PEOPLESPEAK: We need our family and pals

Our readers feel that the influences of family and friends are almost (if not) equal. One reader points out — family is needed for our ‘inner’ self, while pals help us out with our ‘outer’ self. Perhaps what all of us need most is a loving relationship with both our family and friends that is based on trust

While family is probably the most important part of our lives, pals are no less important. If family makes us feel the warmth of the hearth, company of pals fills our lives with exuberance. However, I believe that family can be more important at times. Friends help us in trouble, but one simply can’t afford to sacrifice everything for friendship. During those times, it’s only family that we can count on and it is family that influences us most.

— Lisa Gupta Sharma

When we are born, we don’t know who we are. It’s family that brings us closer to our roots. Therefore, it’s the family who influences the way we think and act. Above all, it’s the family that gives us our identity. Thus, there is no question that family influences us the most, not friends. Friends do influence us in some ways but only for a period of time until we are uncertain of ourselves. In the long run, it is family that influences young adults.

— Utsav Shrestha

The most important factor that influences a person is upbringing and not just family and friends. The way you’ve been brought up and the people surrounding you have a lot to do in shaping one’s personality. While family always stands by your side, you meet true friends only rarely. Talking about young adults, they tend to hang out more with people in similar age groups rather than their family. Hence, friends have more influence on them than anyone else. But as we grow old it is totally up to us to decide who to be with and what to do. One’s culture and upbringing is reflected in one’s behaviour. Therefore, while the early years of life is highly influenced by the family the later part is devoted to friends.

— Diva Shrestha

During this transitional phase, young people prioritise friends rather than family. However, I believe that family is equally important. It is a period when youngsters get wayward and need proper guidance and support from their families. It’s only the family who, at every step, remind them of their limits, responsibilities and show the right way. Friends on the other hand, may either be inspiring or misleading. However, choice becomes much easier with the help of the family. Thus, it’s family that young adults need to get inspired.

— Bidita Shakya

Both are the greatest influences in a person’s life. At the very early years of life, family is the one that inculcates sanskar; and helps one build his individual identity. Later, it is the choice of friends he makes that influences him. Friends might either be a good or a bad influence but if he has the right conscience, nothing can lead him off track.

— Shruti

In my view, it is friends who influence young adults. This is because they spend more time with their friends than with their family. As they grow up, they are more open to their friends than family members. They feel free to share all their problems with their friends.
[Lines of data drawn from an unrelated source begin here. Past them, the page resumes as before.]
{"formula": "film of trigonal CaO₂H₂(0001) on orthorhombic LaOS(201)", "xc": "ML-r²SCAN+rVV10 with HSE06 band edges", "valence offset (film less substrate) [eV]": -2.67}
{"formula": "film of cubic barium fluoride (110) on orthorhombic osmium diphosphide (010)", "xc": "ML-r²SCAN+rVV10 with HSE06 band edges", "valence offset (film less substrate) [eV]": -3.42}
{"formula": "film of cubic potassium magnesium fluoride (100) on cubic strontium oxide (100)", "xc": "ML-r²SCAN+rVV10 with HSE06 band edges", "valence offset (film less substrate) [eV]": -3.71}
{"formula": "film of cubic barium stannate (110) on orthorhombic silver sulfate (011)", "xc": "ML-r²SCAN+rVV10 with HSE06 band edges", "valence offset (film less substrate) [eV]": -0.08}
{"formula": "film of tetragonal Sr₄As₂O(001) on orthorhombic HfGeTe₄(010)", "xc": "ML-r²SCAN+rVV10 with HSE06 band edges", "valence offset (film less substrate) [eV]": -0.05}
{"formula": "film of cubic calcium oxide (100) on orthorhombic silver(III) oxide (010), fit 2", "xc": "ML-r²SCAN+rVV10 with HSE06 band edges", "valence offset (film less substrate) [eV]": 0.21}
{"formula": "film of cubic carbon(111) on FeSi₃(111) [P4₂/mnm], fit 2", "xc": "ML-r²SCAN+rVV10 with HSE06 band edges", "valence offset (film less substrate) [eV]": -0.50}
{"formula": "film of orthorhombic bismuth indate (100) on cubic indium antimonide (110)", "xc": "ML-r²SCAN+rVV10 with HSE06 band edges", "valence offset (film less substrate) [eV]": -2.16}
{"formula": "film of trigonal magnesium chloride (0001) on trigonal zirconium diselenide (0001), fit 2", "xc": "ML-r²SCAN+rVV10 with HSE06 band edges", "valence offset (film less substrate) [eV]": -3.09}
{"formula": "film of cubic barium fluoride (111) on rhombohedral CaGa₂As₂(10-14)", "xc": "ML-r²SCAN+rVV10 with HSE06 band edges", "valence offset (film less substrate) [eV]": -6.91}
{"formula": "film of cubic Ca₃BiN(110) on cubic silicon(110), fit 2", "xc": "ML-r²SCAN+rVV10 with HSE06 band edges", "valence offset (film less substrate) [eV]": 0.58}
{"formula": "R-3c Al2O3(01-12) on R-3m RbLaS2(10-14)", "xc": "ML-r²SCAN+rVV10 with HSE06 band edges", "valence offset (film less substrate) [eV]": -2.03}
{"formula": "film of rhombohedral AgScO₂(0001) on tetragonal NaMgAs(001)", "xc": "ML-r²SCAN+rVV10 with HSE06 band edges", "valence offset (film less substrate) [eV]": -0.92}
{"formula": "film of tetragonal silver tetrafluoroaurate (112) on cubic barium stannate (110)", "xc": "ML-r²SCAN+rVV10 with HSE06 band edges", "valence offset (film less substrate) [eV]": 0.05}
{"formula": "film of cubic sodium sulfide (111) on cubic strontium zirconate (100)", "xc": "ML-r²SCAN+rVV10 with HSE06 band edges", "valence offset (film less substrate) [eV]": 0.61}
{"formula": "film of rhombohedral gallium fluoride (10-14) on CaFe2O4-type strontium yttrium oxide (001), fit 2", "xc": "ML-r²SCAN+rVV10 with HSE06 band edges", "valence offset (film less substrate) [eV]": -3.70}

# Neural-network predictions for materials that may not exist (not simulated directly)

ML-DFT (r2SCAN) predicts that tetragonal Sn2Cu6Sr (P4/mmm) has a reflectance at a wavelength of 650 nm of 63 %.
ML-DFT (r2SCAN) gives rhombohedral Ti12Si2GeBi3N6 (R-3m) a reflectance at a wavelength of 650 nm of 58 %.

Q: What does ML-r2SCAN+rVV10 give for amorphous Ge0.47Se0.47Te0.06 (remark: a learned potential made the glass)?
A: The formation energy is -0.11 eV/atom.

Q: What does ML-r2SCAN+rVV10 give for amorphous Si77N16C7 at 2.216 g/cm³ (remark: a learned potential made the glass)?
A: The formation energy is 0.03 eV/atom.

Task: estimate the ML-r2SCAN+rVV10 result for amorphous Si0.7La0.21B0.09O1.85 (remark: a learned potential made the glass).
Answer: formation energy -3.11 eV/atom

Task: estimate the ML-r2SCAN+rVV10 result for amorphous As37Se34Si29 (remark: a learned potential made the glass).
Answer: formation energy -0.13 eV/atom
Estimates, from a fitted model

# ML-estimated Debye temperature [kelvin]; ML-estimated shear modulus [GPa]; ML-estimated bulk modulus B [GPa]
LaFeAsN$_{0.255}$O$_{0.595}$ = 300 45.4 90
Li$_{3}$VMo$_{3}$H$_{4}$O$_{15}$ = 353 18.9 38
Gd2MnNi6 (Fm-3m) = 299 54 130
GaAsSe$_{4}$ = 184 13.0 22
LiNiSb = 320 35.8 80
intermetallic MnIrBi$_{3}$ (Cmmm) = 109 13.8 48
Ni$_{4}$Sb$_{5.39}$Sn$_{6.61}$ = 253 41.1 90
intermetallic Y$_{6}$Co$_{2.33}$Al$_{0.67}$ = 233 21.5 56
Values estimated by a neural network for real and hypothetical materials (not calculations)

With ML-r2SCAN meta-GGA, we obtain for Cu5Sn (C2/m) a logarithmic derivative of the magnetic moment with respect to volume of 1.4.
Calculations on AsBaMoO6 (P312) with ML-r2SCAN and HSE06 yield a hydrostatic charge coefficient d_h (absolute value) of 0.0 pC/N.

Thus, friends play a key role in influencing young adults.

— Sarose Bhurtel

Since most of the adults today are closer to their friends, therefore it is friends rather than families that influence most young adults. Family can be an influence on children, but rarely on adults. Adults spend most of their time in the company of their pals. They share their feelings, experiences and emotions with each other while family members become the outsiders.

— Dinesh Bhandari

In every stage of our lives, we need support and understanding whether they be friends or family. In my opinion, since adults are more open to their friends it’s natural for them to be influenced more by friends than family.

— Abhinay Jayaswal

I believe both — family and friends — play important roles in a young person’s life in their own ways. While family helps to inculcate moral standards and cultural values, friends influence their lifestyle. The ‘inner’ you is taken care of by the family, the ‘outer’ you is influenced by pals.

— Shrn

The first need of a child is family. But as the child grows, his interests change and therefore, look for different company rather than the family. As a young adult, the influence of his pals is the greatest.

— Ram Bashyal

I think family plays an instrumental role in influencing young adults. In the course of growing up psychologically, a stage comes where children imitate their peers. Parents in particular, remain a strong influence as long as children spend a substantial amount of time with them. Cultural values instilled during childhood remain embedded with them whoever they spend their time with.

— Chhabilal Chhetri

Relatively family has more influence over the young adults than friends. Every young adult looks for a friend first in the family, and only then turns to his other friends. The ersonality that one bears is the direct reflection of the family, not friendship.